The Swiss frame book light is a valuable tool for any DP or gaffer because it is a versatile diffusion setup that will make the talent look amazing.

Book lights have long been the gold standard for turning hard, focused lights into soft, flattering lights. Bouncing a bright light source off a reflective surface, then diffusing it through fabric, yields a doubly diffused, wrapping light source that looks amazing on talent.


Light Limitations

The common downside of using a book light is the space and amount of gear it requires. A typical book light needs one stand for the light, one or two for the bounce (depending on the size), and another one or two for the diffusion. So, between three and five.

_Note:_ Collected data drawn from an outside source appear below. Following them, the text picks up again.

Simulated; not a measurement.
{"material": "amorphous Ti₄₂Ta₄₀Si₁₁Ba₇ oxide", "nominal_atomic_percent": {"Ba": 2.24, "O": 68.05, "Si": 3.51, "Ta": 12.78, "Ti": 13.42}, "how_its_cells_were_made": "The learned potential PET-MAD-S 1.6 cooled 6 melts of about 100 atoms (starting temperature 3900 to 4500 K) at 85 to 98 K/ps, with its pressure corrected to DFT's, to 45% of their starting temperature, and then to 300 K in a few ps. VASP, in r²SCAN+rVV10 without spin, then relaxed each glass's atoms and volume at 0 K. Springs kept the hot anions from pairing. So fast a quench leaves more disorder than a real glass has, and the composition may really crystallise or unmix.", "cell": "Number 2 of 6. One cell's values scatter about the glass's.", "atoms_in_the_cell": {"Ba": 2, "O": 71, "Si": 3, "Ta": 14, "Ti": 14}, "structure": {"method": "A learned potential's quench, last relaxed in r²SCAN+rVV10 by our DFT code.", "cubic_cell_side_angstrom": 11.348, "positions_angstrom": {"Ba": [[2.53, 2.27, 0.39], [2.38, 8.27, 8.84]], "O": [[2.98, 3.18, 5.46], [8.24, 5.62, 5.38], [0.46, 7.26, 4.1], [5.32, 1.36, 0.98], [7.26, 9.09, 3.82], [8.64, 6.16, 8.13], [5.05, 0.25, 3.62], [7.31, 10.51, 8.55], [11.1, 3.58, 0.37], [10.86, 6.18, 1.59], [8.35, 1.29, 6.99], [4.29, 9.13, 5.2], [7.13, 1.92, 9.18], [5.36, 1.07, 7.5], [8.45, 2.76, 0.91], [1.88, 4.85, 0.53], [4.19, 0.54, 9.99], [9.45, 8.09, 5.56], [6.55, 3.43, 2.79], [11.29, 0.55, 11.27], [6.6, 8.18, 9.03], [1.73, 8.39, 6.17], [10.15, 1.76, 2.35], [6.01, 10.33, 11.16], [6.63, 10.66, 5.79], [1.06, 2.15, 9.57], [11.2, 1.48, 7.44], [0.05, 9.68, 9.95], [4.68, 5.53, 1.29], [4.57, 9.82, 7.98], [3.05, 2.13, 7.86], [7.66, 5.65, 1.44], [9.84, 1.98, 9.67], [11.09, 4.85, 9.33], [9.87, 8.71, 0.81], [8.92, 7.28, 3.12], [9.03, 8.57, 9.4], [3.66, 8.1, 0.07], [9.69, 0.56, 4.9], [6.37, 6.4, 3.73], [1.53, 1.38, 2.88], [3.79, 2.7, 2.91], [3.02, 11.23, 6.31], [0.33, 2.31, 4.84], [4.45, 3.39, 10.17], [10.07, 10.81, 8.29], [3.82, 6.09, 9.84], [4.94, 8.97, 2.49], [2.46, 9.6, 3.34], [11.12, 8.36, 7.73], [9.76, 3.57, 7.14], [3.69, 4.69, 7.58], [7.6, 7.93, 0.07], [1.41, 9.38, 0.87], [2.45, 7.11, 2.04], [1.48, 4.53, 3.38], [6.22, 4.02, 7.71], [9.47, 6.16, 10.85], [1.24, 3.9, 7.3], [3.62, 10.83, 0.9], [7.51, 1.03, 3.25], [6.54, 2.11, 5.45], [6.71, 8.03, 6.26], [0.73, 10.74, 4.9], [10.85, 10.62, 2.39], [11.02, 5.97, 6.35], [1.23, 6.86, 10.68], [6.54, 5.53, 9.92], [8.61, 11.03, 10.65], [9.06, 3.02, 4.51], [1.89, 11.05, 8.75]], "Si": [[4.87, 0.09, 0.04], [10.33, 9.26, 8.77], [2.79, 3.49, 7.03]], "Ta": [[7.86, 6.79, 9.7], [3.24, 6.22, 0.31], [3.73, 0.37, 8.06], [5.57, 9.85, 4.07], [2.4, 9.82, 5.23], [7.77, 7.43, 4.75], [0.07, 5.47, 11.09], [3.23, 9.12, 1.66], [11.32, 0.58, 3.64], [9.02, 7.07, 1.31], [11.31, 3.17, 8.44], [8.5, 0.74, 8.98], [11.13, 10.06, 0.59], [4.95, 4.67, 9.08]], "Ti": [[10.05, 2.17, 0.43], [9.36, 5.34, 6.7], [6.25, 9.36, 7.48], [11.18, 7.69, 5.91], [6.62, 2.34, 7.33], [0.33, 0.4, 9.15], [1.01, 6.23, 2.83], [5.38, 1.88, 2.75], [7.63, 0.73, 5.19], [8.42, 2.52, 2.82], [2.11, 2.93, 3.9], [6.2, 5.26, 2.37], [10.13, 2.15, 5.8], [7.45, 9.59, 10.35]]}}, "density": {"method": "The volume that VASP's r²SCAN+rVV10 gave after the learned potential's quench.", "known_error": "It was 4% from the measured density (root mean square) in 45 oxide glasses and dense films.", "g_per_cm3": 5.34}, "thermal_conductivity": {"method": "Calculated by the harmonic theory of Allen and Feldman, in r²SCAN+rVV10 without spin, by our plane-wave PAW DFT code. That relaxed the cell's atoms again at its volume, to 0.003 eV/Å, and found its force constants by perturbation theory, at 500 eV and Γ. They were interpolated to 4×4×4 wavevectors, with the long-ranged forces of the Born charges. A mode's diffusivity sums its couplings to the others by the heat flux, and we gave that sum's delta function a Gaussian's standard deviation of 1.1 meV, which is four spacings of the lower half of the modes. The modes have Bose–Einstein statistics, and the structure is frozen at every temperature. Anharmonicity, the long free paths of sound waves, any electrons' heat and a film's interfaces are left out.", "known_error": "It usually reads low, and it failed its check on films. For about 55 bulk oxide glasses at room temperature, it gave a median 0.8 of the measured value, and 0.65 to 1.1 for eight in ten. About a quarter of those were measured as diffusivities, which we multiplied by our own heat capacities. For 19 oxide and nitride films the median was 0.8 too, but that range was 0.5 to 1.6, and it predicted the changes between one laboratory's films no better than assuming none. In–Zn and In–Ga–Zn oxides read 0.45 to 0.75, and no oxide of Hf or Zr could be checked. Other temperatures are nearly unchecked, and the cold values can be much lower still, as Si₃N₄'s was at 100 K.", "at_300_k_w_per_m_k": 0.699, "along_x_y_and_z_at_300_k_w_per_m_k": [0.714, 0.639, 0.743], "by_temperature_w_per_m_k": {"100 K": 0.352, "150 K": 0.481, "200 K": 0.576, "250 K": 0.646, "300 K": 0.699, "400 K": 0.769, "500 K": 0.81, "600 K": 0.836}}, "dielectric_response": {"method": "Perturbation theory in r²SCAN+rVV10 by our DFT code, on a shifted 2×2×2 mesh, with the ions' part from the harmonic modes at Γ. One soft mode can dominate that part in a cell.", "known_error": "These weren't themselves checked against measurements. In 356 oxide cells both constants were a median 2% above those of a method in VASP, whose static constant erred by about 25% against measured oxides. That one was 1.6 to 1.8 times too high for five of nine films with much La or Zr, and only 0.4 to 0.6 of the four highest measured constants, those of Nb₂O₅, SrTa₂O₆, LaLuO₃ and a bismuth borate.", "electronic_dielectric_constant": 4.12, "static_dielectric_constant": 18.6, "mean_born_charges_e": {"Ba": 3.0, "O": -2.42, "Si": 3.94, "Ta": 6.28, "Ti": 4.7}}, "run_times": ["r²SCAN+rVV10 relaxation, perturbation theory with a field and Allen–Feldman sums in our DFT code (104 atoms): 713 s on 16 vCPUs (AMD EPYC)."]}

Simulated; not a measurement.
{"formula": "SrZrSe3", "space_group": "Pnma", "property": "relaxed structure and formation energy", "method": {"name": "r²SCAN+rVV10", "program": "dft", "known_error": "On compounds with a large volume per atom in our tests, it missed measured formation enthalpies by 0.06 eV per atom and volumes by 1.7% on average. Its competing phases and elements may have used any of our builds. Put on one zero, their energies agreed within 0.13 meV per atom in nine of ten, but about one magnetic run in fifty ended in another state."}, "notes": ["A learned potential took the relaxation's first steps, and DFT finished it. No distortion of lower symmetry was looked for, except any that an order of spins or orbitals brings, so the crystal may be unstable against one.", "The hull is built from a list of measured and predicted phases of these elements, in the same method. Most of those were relaxed by a learned potential and then loosely by DFT, which in a few left the potential's cell as it was.", "In our tests the cohesive energies of 22 transition metals missed by 0.4 eV per atom on average, and a compound carries its elements' errors in proportion.", "A label such as Se1 counts that element's sites, in the structure's order.", "The formation energy is relative to fcc Sr (ferromagnetic in r²SCAN+rVV10, unlike the real metal; the moments lower that metal by about 8 meV per Sr atom), ω-Zr (lower in r²SCAN+rVV10 than its usual form) and trigonal Se.", "Our list of phases has no other structure of this formula, so none was compared."], "caution": "Some of these results are doubtful; see the notes after them.", "values": {"formation_energy_eV_per_atom": -1.897, "energy_above_hull_meV_per_atom": 0, "cohesive_energy_eV_per_atom": 5.1, "band_gap_eV": 0.39, "gap_is_direct": true, "least_direct_gap_eV": 0.39, "density_g_per_cm3": 5.36, "volume_Å3_per_atom": 25.75, "magnetic_order": "none", "dimensions_of_bonding": 3, "is_polar": false, "nearest_neighbours_Å": {"Zr–Se": 2.58, "Sr–Se": 3.18}, "neighbours": {"Sr": "9 Se (8 at 3.18 to 3.42 and 1 at 3.89 Å)", "Zr": "6 Se at 2.58 to 2.75 Å [ZrSe₆ octahedron, angles 85 to 96°]", "Se1": "1 Zr at 2.58 Å and 4 Sr (2 at 3.18 and 2 at 3.23 Å)", "Se2": "2 Zr at 2.70 Å (95° apart) and 3 Sr (2 at 3.22 and 1 at 3.42 Å)", "Se3": "3 Zr (2 at 2.71 and 1 at 2.75 Å) and 2 Sr at 3.18 and 3.89 Å"}, "shortest_distances_of_other_pairs_Å": {"Sr–Sr": 3.97, "Zr–Zr": 3.97}, "lowest_mixture_of_other_formulas": [{"formula": "ZrSe2", "space_group": "P-3m1", "share_of_atoms": 0.6, "formation_energy_eV_per_atom": -1.57, "structure_is_from": "the Materials Project"}, {"formula": "SrSe", "space_group": "Fm-3m", "share_of_atoms": 0.4, "formation_energy_eV_per_atom": -2.388, "structure_is_from": "the Materials Project"}], "energy_above_that_mixture_meV_per_atom": 0}, "structure": {"cell": {"a": 8.955, "b": 3.968, "c": 14.495}, "sites": [["Sr", "4c", 0.0619, 0.25, 0.1782], ["Zr", "4c", 0.3293, 0.25, 0.9429], ["Se", "4c", 0.2082, 0.25, 0.7813], ["Se", "4c", 0.3398, 0.25, 0.5139], ["Se", "4c", 0.4815, 0.25, 0.108]], "relaxed_in": "r²SCAN+rVV10", "before_relaxation": {"source": "a calculated one from the Materials Project", "space_group": "Pnma", "cell": {"a": 9.063, "b": 3.993, "c": 14.656}, "sites": [["Sr", "4c", 0.0596, 0.25, 0.1785], ["Zr", "4c", 0.3303, 0.25, 0.9426], ["Se", "4c", 0.2103, 0.25, 0.781], ["Se", "4c", 0.3392, 0.25, 0.5133], ["Se", "4c", 0.4806, 0.25, 0.1078]]}}, "notes_on_the_results": {"notes": ["With a gap as narrow as this crystal's, r²SCAN+rVV10 can put the wrong valley lowest, as it does in Ge.", "Through its 9 Se, Sr shares faces with 4 Sr and 1 Zr, edges with 2 Sr and 4 Zr, and corners with 4 Sr and 5 Zr. Through its 6 Se, Zr shares a face with 1 Sr, edges with 4 Sr and 4 Zr, and corners with 5 Sr.", "The relaxed crystal is itself among the listed phases, one from the Materials Project, and the Materials Project or the COD lists a sample in its space group.", "No moments survive from a start with parallel spins.", "The band gap is direct, at Γ.", "In r²SCAN+rVV10, a gap as narrow as this crystal's is often half the real one, or less."]}, "run_times": {"relaxation_and_ground_state": ["r²SCAN+rVV10 single point, 2 runs (20 atoms): 13 s (30 k-points, light settings) and 22 s (20 k-points, spin-polarised) on 4 vCPUs (AMD EPYC).", "r²SCAN+rVV10 single point, 3 runs (20 atoms): from 9 s (30 k-points, spin-polarised, light settings) to 14 s (96 k-points) on 16 vCPUs (AMD EPYC), summing to 36 s.", "r²SCAN+rVV10 relaxation (20 atoms, 32 k-points, 6 steps): 16 s on 16 vCPUs (AMD EPYC).", "r²SCAN+rVV10 single point with band energies, 2 runs (20 atoms, 48 k-points): 10 s (bands at 4 k-points) and 25 s (bands at 81 k-points) on 16 vCPUs (AMD EPYC).", "Together these used 26 vCPU-minutes."]}}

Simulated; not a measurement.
{"formula": "CaYCuS3", "space_group": "Cmcm", "property": "dielectric response", "method": {"name": "r²SCAN perturbation theory, at 0 K", "program": "dft", "known_error": "In our tests against measurements, in r²SCAN, electronic permittivities over 5, in transition metals' compounds, were typically 16% too high (12 crystals), and static ones under 20 in those compounds were 13% off (10, mostly measured at room temperature)."}, "notes": ["Our six compounds of Cu had electronic permittivities 15 to 38% too high.", "The indices and the reflectance, at normal incidence, hold well below the gap and above the vibrations, and the polarisability is by Clausius and Mossotti's relation. A single permittivity is a mean over directions, and the single index and the reflectance follow from the mean electronic permittivity. The principal indices are listed lowest first, and the birefringence is their spread.", "Tensors have x along a and y in the plane of a and b, and a Born tensor is that of the atom at its site's listed position, with a row for each direction of the field. An element's sites are numbered in the structure's order.", "The listed frequencies are harmonic, at Γ and transverse, with each degenerate set given once. Stability away from Γ wasn't calculated.", "The remaining notes are on the crystal's structure and ground state.", "r²SCAN puts Cu's and Ag's filled d levels too high, so such a compound's gap is typically 0.6 to 1.1 eV too narrow, and can close."], "caution": "Some of these results are doubtful; see the notes after them.", "values": {"static_permittivity": 15.5, "electronic_permittivity": 6.27, "ionic_permittivity": 9.25, "refractive_index": 2.5, "principal_refractive_indices": [2.399, 2.549, 2.56], "birefringence": 0.161, "reflectance_below_the_gap": 0.184, "electronic_polarisability_Å3_per_formula_unit": 18.8, "static_permittivity_tensor": [[14.8, 0, 0], [0, 12.7, 0], [0, 0, 19.1]], "electronic_permittivity_tensor": [[6.55, 0, 0], [0, 5.76, 0], [0, 0, 6.5]], "born_charges_e": [{"site": "Ca", "mean": 2.81, "tensor": [[2.75, 0, 0], [0, 3.32, 0], [0, 0, 2.36]]}, {"site": "Y", "mean": 3.73, "tensor": [[4.3, 0, 0], [0, 2.4, 0.29], [0, 0.52, 4.49]]}, {"site": "Cu", "mean": 0.26, "tensor": [[0.33, 0, 0], [0, 0.37, 0], [0, 0, 0.09]]}, {"site": "S1", "mean": -2.26, "tensor": [[-2.07, 0, 0], [0, -1.95, 0], [0, 0, -2.76]]}, {"site": "S2", "mean": -2.27, "tensor": [[-2.66, 0, 0], [0, -2.07, 0.34], [0, 0.52, -2.1]]}], "infrared_active_frequencies_cm-1": [72, 98, 117, 122, 139, 145, 168, 183, 207, 217, 244, 247, 254, 269, 285, 297], "permittivity_that_each_adds": [0.66, 0.04, 0.29, 1.21, 0.06, 0.2, 0.02, 1.23, 2.06, 2.54, 0.12, 0.0, 0.63, 0.07, 0.0, 0.12], "other_optical_frequencies_cm-1": [81, 85, 88, 95, 128, 130, 164, 208, 218, 225, 234, 242, 247, 276, 277, 294, 306], "highest_polar_longitudinal_frequency_cm-1": 334}, "structure": {"cell": {"a": 3.844, "b": 12.569, "c": 10.254}, "sites": [["Ca", "4c", 0, 0.246, 0.25], ["Y", "4a", 0, 0, 0], ["Cu", "4c", 0, 0.5231, 0.25], ["S", "4c", 0, 0.9144, 0.25], ["S", "8f", 0, 0.3599, 0.5764]], "relaxed_in": "r²SCAN", "starting_structure": "a calculated one, made by putting other elements into a structure from the Materials Project or the Crystallography Open Database and relaxing it with the learned potential PET-OMat"}, "ground_state": {"method": "r²SCAN", "program": "dft", "energy_above_hull_meV_per_atom": 0, "magnetic_order": "none"}, "notes_on_the_results": {"notes": ["The k-mesh may be coarse for the vibrations. It wasn't refined further, since a small error in their forces would change the static permittivity by under 4%.", "Of the 9.25 that the ions add to the mean permittivity, 2.54 comes from the vibration at 217 cm⁻¹ (kinetic energy 64% S, 25% Y and 11% Ca), 2.06 from that at 207 cm⁻¹ (62% S, 24% Y and 14% Cu) and 1.23 from that at 183 cm⁻¹ (78% Ca and 12% S). The lowest vibration that adds 0.1 or more is at 72 cm⁻¹ (42% Y, 36% Ca and 18% S), and adds 0.66. The polar vibrations' mean frequency, weighted by what each adds and taken over inverse squares, is 152 cm⁻¹.", "The lowest optical vibration's kinetic energy is 42% Y, 36% Ca and 18% S, and the highest one's 98% S.", "The structure's symmetry forbids piezoelectricity."]}, "run_times": {"this_property": ["r²SCAN DFPT Γ-point phonons, permittivity and Born charges with their ground state (12 atoms, 80 k-points, further k-points of its own for the field's response): 48 s on 16 vCPUs (AMD EPYC)."]}}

A Swiss frame book light gets around both of these limitations, while still creating a wonderfully soft light source with a smaller footprint and only two stands. It’s quicker to set up, and you can place it closer to walls, the camera, or any other obstruction you’re working around.


Light Placement

The light or lights (if you need extra output) go directly on the floor. Set the bounce frame at a forty-five degree angle above the light, and drape the diffusion and clip it to the top edge of the bounce.

You can further shape the setup and reduce spill by placing negative fill on one or both sides of the angled bounce — or let the sides add to the ambient light in the room, making the shot look less “lit.”

The Swiss Frame Book Light gets its name because it resembles the peaked houses of the landlocked republic that are so good at withstanding deep snowfall, but it also invokes the feeling of the versatile Swiss Army Knife. I built it with small, cheap lighting stands for a 3×5-inch bounce, as well as using C-stands to hold a large 8×8 clay coat.


Secure and Adjust Lights

Like any diffusion, make sure you secure the setup with sandbags. Just because the wind isn’t blowing right now doesn’t mean there won’t be a sudden gust. The Swiss frame book light is less tolerant of wind than most setups because the diffusion hangs loose and will move around, even in a light breeze.

You can easily adjust the Swiss frame’s height because the bounce sets the position of the whole light. You can drop it down for a floor-style light, or raise it up and place a cutter underneath for a cosmetic drop-shadow under the chin.

It’s also quick to swap out or add an extra layer of diffusion in order to soften the light. Using something light — like Opal Frost — will give you more output and preserve the circular shape of the bounced light. Heavier diffusion — like full grid or Voodoo cloth — will cut down on the light output but give a shapeless, omni-directional source.

If you’re really into saving money, you can clip the whole diffusion roll to the top of the bounce to avoid cutting it, then just pull down the length that you need.